Optimizer and Learning Rate Scheduler

The Optimizer is at the heart of the Gradient Descent process and is a key component that we need to train a good model. Pytorch Tabular uses Adam optimizer with a learning rate of 1e-3 by default. This is mainly because of a rule of thumb which provides a good starting point.

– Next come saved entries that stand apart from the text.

Computed values

At the r2SCAN meta-GGA level, Au10In3 in P63/m shows a colour CIELAB (L*) of 84, a colour CIELAB (a*) of 6, a colour CIELAB (b*) of 2 and a colour CIELAB (C*) of 6.
At the r2SCAN meta-GGA level, YAgGa in Imm2, no. 44 shows a colour CIELAB (L*) of 77, a colour CIELAB (a*) of 1, a colour CIELAB (b*) of 10 and a colour CIELAB (C*) of 10.
According to r2SCAN meta-GGA, ScRhIrSi2 in I-4m2, no. 119 has a colour CIELAB (L*) of 77, a colour CIELAB (a*) of -4, a colour CIELAB (b*) of 8 and a colour CIELAB (C*) of 9.
At the r2SCAN meta-GGA level, Ni$_3$Zn in C2/m, no. 12 shows a colour CIELAB (L*) of 84, a colour CIELAB (a*) of 0.00, a colour CIELAB (b*) of 5 and a colour CIELAB (C*) of 5.
According to r2SCAN meta-GGA, NiRhGa$_2$ in P4/mmm, no. 123 has a colour CIELAB (L*) of 72, a colour CIELAB (a*) of 3, a colour CIELAB (b*) of 1 and a colour CIELAB (C*) of 3.
According to r2SCAN meta-GGA, La$_2$Ni$_2$Ga in C2/c, no. 15 has a colour CIELAB (L*) of 79, a colour CIELAB (a*) of 0.00, a colour CIELAB (b*) of -1 and a colour CIELAB (C*) of 1.
At the r2SCAN+rVV10 level, Rb$_4$InGe$_3$Br$_{12}$ in Im$\bar{3}$m, no. 229 shows a colour CIELAB (L*) of 62, a colour CIELAB (a*) of -9, a colour CIELAB (b*) of 1 and a colour CIELAB (C*) of 9.
At the r2SCAN meta-GGA level, Sr3Zn2Al4 in C2/m shows a colour CIELAB (L*) of 78, a colour CIELAB (a*) of 1, a colour CIELAB (b*) of 2 and a colour CIELAB (C*) of 3.
At the r2SCAN meta-GGA level, La$_3$IrGa$_3$Sn$_2$ in P$\bar{6}$2m, no. 189 shows a colour CIELAB (L*) of 76, a colour CIELAB (a*) of 2, a colour CIELAB (b*) of -2 and a colour CIELAB (C*) of 3.
According to r2SCAN meta-GGA, L12 ScPt$_3$ has a colour CIELAB (L*) of 82, a colour CIELAB (a*) of -3, a colour CIELAB (b*) of -2 and a colour CIELAB (C*) of 3.
At the r2SCAN meta-GGA level, BaMgIn2Ga in I-4m2 shows a colour CIELAB (L*) of 82, a colour CIELAB (a*) of 2, a colour CIELAB (b*) of 1 and a colour CIELAB (C*) of 3.
According to r2SCAN meta-GGA, Zr$_5$AuBi$_3$ in P6$_3$/mcm, no. 193 has a colour CIELAB (L*) of 75, a colour CIELAB (a*) of 1, a colour CIELAB (b*) of 4 and a colour CIELAB (C*) of 4.
According to r2SCAN meta-GGA, TiMnC in P$\bar{6}$2m, no. 189 has a colour CIELAB (L*) of 80, a colour CIELAB (a*) of -2, a colour CIELAB (b*) of 3 and a colour CIELAB (C*) of 4.
According to r2SCAN meta-GGA, ordered Ba$_{0.75}$Ca$_{0.25}$Au in P4/mmm, no. 123 has a colour CIELAB (L*) of 64, a colour CIELAB (a*) of 11, a colour CIELAB (b*) of 6 and a colour CIELAB (C*) of 13.
According to r2SCAN meta-GGA, LaMg$_4$Co in Pmma, no. 51 has a colour CIELAB (L*) of 82, a colour CIELAB (a*) of 0.00, a colour CIELAB (b*) of 4 and a colour CIELAB (C*) of 4.
At the r2SCAN meta-GGA level, CrFe$_4$Ir in F$\bar{4}$3m, no. 216 shows a colour CIELAB (L*) of 79, a colour CIELAB (a*) of 4, a colour CIELAB (b*) of -3 and a colour CIELAB (C*) of 5.
According to r2SCAN meta-GGA, LaMgNi4 in F-43m has a colour CIELAB (L*) of 79, a colour CIELAB (a*) of 3, a colour CIELAB (b*) of 8 and a colour CIELAB (C*) of 8.
According to r2SCAN meta-GGA, Nb$_3$As in P4$_2$/n, no. 86 has a colour CIELAB (L*) of 80, a colour CIELAB (a*) of 0.00, a colour CIELAB (b*) of 2 and a colour CIELAB (C*) of 2.
At the r2SCAN meta-GGA level, Sc$_4$Pt$_5$Al in P4/mmm, no. 123 shows a colour CIELAB (L*) of 79, a colour CIELAB (a*) of -4, a colour CIELAB (b*) of 24 and a colour CIELAB (C*) of 24.
According to r2SCAN meta-GGA, CaCo$_4$Sn$_6$ in I$\bar{4}$2m, no. 121 has a colour CIELAB (L*) of 77, a colour CIELAB (a*) of -1, a colour CIELAB (b*) of 1 and a colour CIELAB (C*) of 1.
According to r2SCAN meta-GGA, Ba2Pt6GaAs in R-3m has a colour CIELAB (L*) of 75, a colour CIELAB (a*) of 1, a colour CIELAB (b*) of -1 and a colour CIELAB (C*) of 1.
At the r2SCAN meta-GGA level, Ni$_4$AuSe$_8$ in F$\bar{4}$3m, no. 216 shows a colour CIELAB (L*) of 74, a colour CIELAB (a*) of 3, a colour CIELAB (b*) of 4 and a colour CIELAB (C*) of 5.
At the r2SCAN meta-GGA level, Ba$_3$Mg$_7$Pt$_4$ in C2/m, no. 12 shows a colour CIELAB (L*) of 82, a colour CIELAB (a*) of -2, a colour CIELAB (b*) of 10 and a colour CIELAB (C*) of 10.
According to r2SCAN+rVV10, Sr$_2$InN in Cmcm, no. 63 has a colour CIELAB (L*) of 68, a colour CIELAB (a*) of 5, a colour CIELAB (b*) of -7 and a colour CIELAB (C*) of 8.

Computed values

polar orthorhombic HfO2 (space group Pca21), Ti–H complex (Ti_{Hf}–H_{i}) / HSE06 / metastable transition level above valence band (0/-1) 4.74 eV / metastable transition level below conduction band (0/-1) 1.35 eV / metastable transition level above valence band (-1/-2) 3.92 eV / metastable transition level below conduction band (-1/-2) 2.17 eV / metastable transition level above valence band (-3/-4) 6.02 eV / metastable transition level below conduction band (-3/-4) 0.06 eV
ordered Hf0.5Zr0.5O2 (space group Pc), Ga–Mg complex (Ga_{Hf}–Mg_{Hf}), compositionally ordered alloy / r²SCAN / metastable transition level above valence band (-2/-3) 0.48 eV
4H-SiC, N–N complex (N_{i}–N_{i}) / HSE06 (remark: the host may rearrange around N_i–N_i(+2)) / metastable transition level above valence band (+2/+1) 2.06 eV / metastable transition level below conduction band (+2/+1) 1.08 eV
wurtzite AlN, Si–vacancy complex (Si_{Al}–v_{N}) / PBE0 / metastable transition level above valence band (-1/-2) 5.57 eV / metastable transition level above valence band (-2/-3) 5.53 eV
hexagonal La2O3 (space group P-3m1), Si–vacancy complex (Si_{La}–v_{La}) / PBE0 (remark: the host may rearrange around Si_La–v_La(+1); the host may rearrange around Si_La–v_La(0); Si_La–v_La can rearrange into a lower defect) / metastable transition level above valence band (+1/0) 1.75 eV
β-Si3N4 (space group P63/m), Mg on Si's site next to O on N's site / HSE06 (remark: the host may rearrange around Mg_Si–O_N(-3)) / metastable transition level above valence band (-2/-3) 4.95 eV / metastable transition level below conduction band (-2/-3) 0.82 eV
alpha-quartz SiO2 (space group P3221), S on O's site next to interstitial Cu / r²SCAN / metastable transition level above valence band (+1/0) 5.32 eV
bixbyite In2O3, C–Zr complex (C_{O}–Zr_{In}) / PBE0 (remark: the host may rearrange around C_O–Zr_In(+5); C_O–Zr_In(+5) may not be converged) / metastable transition level above valence band (+5/+4) 2.36 eV
m-ZrO2, Ge–La complex (Ge_{Zr}–La_{Zr}) / r²SCAN / metastable transition level above valence band (-1/-2) 3.76 eV / metastable transition level above valence band (-2/-3) 3.09 eV
α-Al2O3 (space group R-3c), C–N complex (C_{Al}–N_{O}) / HSE06 / metastable transition level above valence band (+3/+2) 1.36 eV / metastable transition level below conduction band (+3/+2) 6.75 eV / metastable transition level above valence band (+2/+1) 1.66 eV / metastable transition level below conduction band (+2/+1) 6.45 eV / metastable transition level above valence band (+1/0) 1.19 eV / metastable transition level below conduction band (+1/0) 6.92 eV
tetragonal SnO, In–Na complex (In_{Sn}–Na_{Sn}) / HSE06 / metastable transition level above valence band (0/-1) 0.16 eV / metastable transition level below conduction band (0/-1) 0.45 eV / metastable transition level above valence band (-1/-2) 0.04 eV / metastable transition level below conduction band (-1/-2) 0.58 eV
zircon-type HfSiO4, Al–F complex (Al_{Si}–F_{O}) / HSE06 (remark: Al_Si–F_O(-2) has rearranged away from the named sites; the host may rearrange around Al_Si–F_O(-2)) / metastable transition level above valence band (-1/-2) 5.80 eV / metastable transition level below conduction band (-1/-2) 1.44 eV
wurtzite GaN (space group P63mc), B on Ga's site next to interstitial Ga / r²SCAN (remark: B_Ga–Ga_i(+3) has rearranged away from the named sites) / metastable transition level above valence band (+3/+2) 1.96 eV
α-quartz GeO2 (space group P3121), P–vacancy complex (P_{Ge}–v_{O}) / r²SCAN (remark: P_Ge–v_O(+3) has rearranged away from the named sites; P_Ge–v_O(+3) may not be converged) / metastable transition level above valence band (+3/+2) 2.40 eV
calcium fluoride (CaF2) (space group Fm-3m), H interstitial (H_{i}) / HSE06 / metastable transition level above valence band (+1/0) 6.39 eV / metastable transition level below conduction band (+1/0) 3.06 eV / metastable transition level above valence band (0/-1) 5.69 eV / metastable transition level below conduction band (0/-1) 3.76 eV
BN (space group F-43m), C–Mg complex (C_{B}–Mg_{B}) / HSE06 / metastable transition level above valence band (0/-1) 5.64 eV / metastable transition level below conduction band (0/-1) 0.16 eV / metastable transition level above valence band (-1/-2) 5.40 eV / metastable transition level below conduction band (-1/-2) 0.40 eV
zinc-blende GaAs, O–Se complex (O_{As}–Se_{As}) / r²SCAN / metastable transition level above valence band (+2/+1) 0.52 eV
Si-I, As–F complex (As_{Si}–F_{i}) / r²SCAN / metastable transition level above valence band (+2/+1) 0.41 eV
beta-Ga2O3 (space group C2/m), N–Zn complex (N_{O}–Zn_{Ga}) / r²SCAN (remark: N_O–Zn_Ga(+6) is lower with its parts further apart; N_O–Zn_Ga(+6) may not be converged) / metastable transition level above valence band (+6/+5) -0.31 eV
cubic GaP, Cd–vacancy complex (Cd_{Ga}–v_{P}) / HSE06 / metastable transition level above valence band (+2/+1) 0.49 eV / metastable transition level below conduction band (+2/+1) 1.75 eV / metastable transition level above valence band (+1/0) 0.10 eV / metastable transition level below conduction band (+1/0) 2.14 eV
zircon-type ZrSiO4, F–P complex (F_{O}–P_{Si}) / HSE06 / metastable transition level above valence band (+2/+1) 4.49 eV / metastable transition level below conduction band (+2/+1) 1.96 eV / metastable transition level above valence band (+1/0) 3.22 eV / metastable transition level below conduction band (+1/0) 3.23 eV / metastable transition level above valence band (-1/-2) 5.30 eV / metastable transition level below conduction band (-1/-2) 1.15 eV
sinoite (Si2N2O), F–P complex (F_{O}–P_{Si}) / HSE06 / metastable transition level above valence band (0/-1) 5.63 eV / metastable transition level below conduction band (0/-1) 0.98 eV / metastable transition level above valence band (-1/-2) 4.91 eV / metastable transition level below conduction band (-1/-2) 1.70 eV / metastable transition level above valence band (-2/-3) 6.46 eV / metastable transition level below conduction band (-2/-3) 0.15 eV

Sometimes, Learning Rate Schedulers let's you have finer control in the way the learning rates are used through the optimization process. By default, PyTorch Tabular applies no Learning Rate Scheduler.

Basic Usage

  • optimizer: str: Any of the standard optimizers from torch.optim. Defaults to Adam
  • optimizer_params: Dict: The parameters for the optimizer. If left blank, will use default parameters.
  • lr_scheduler: str: The name of the LearningRateScheduler to use, if any, from torch.optim.lr_scheduler. If None, will not use any scheduler. Defaults to None
  • lr_scheduler_params: Dict: The parameters for the LearningRateScheduler. If left blank, will use default parameters.
  • lr_scheduler_monitor_metric: str: Used with ReduceLROnPlateau, where the plateau is decided based on this metric. Defaults to val_loss

Usage Example

optimizer_config = OptimizerConfig(optimizer="RMSprop", 
                        lr_scheduler="StepLR", 
                        lr_scheduler_params={"step_size":10})

Advanced Usage

While the Config object restricts you to the standard Optimizers and Learning Rate Schedulers in torch.optim, you can use any custom Optimizer or Learning Rate Scheduler, as long as they are drop-in replacements for standard ones. You can do this using the fit method of TabularModel, which allows you to override the optimizer and learning rate which is set through config.

Usage Example

from torch_optimizer import QHAdam
tabular_model.fit(train=train, 
                  validation=val, 
                  optimizer=QHAdam, 
                  optimizer_params={"nus": (0.7, 1.0), "betas": (0.95, 0.998)})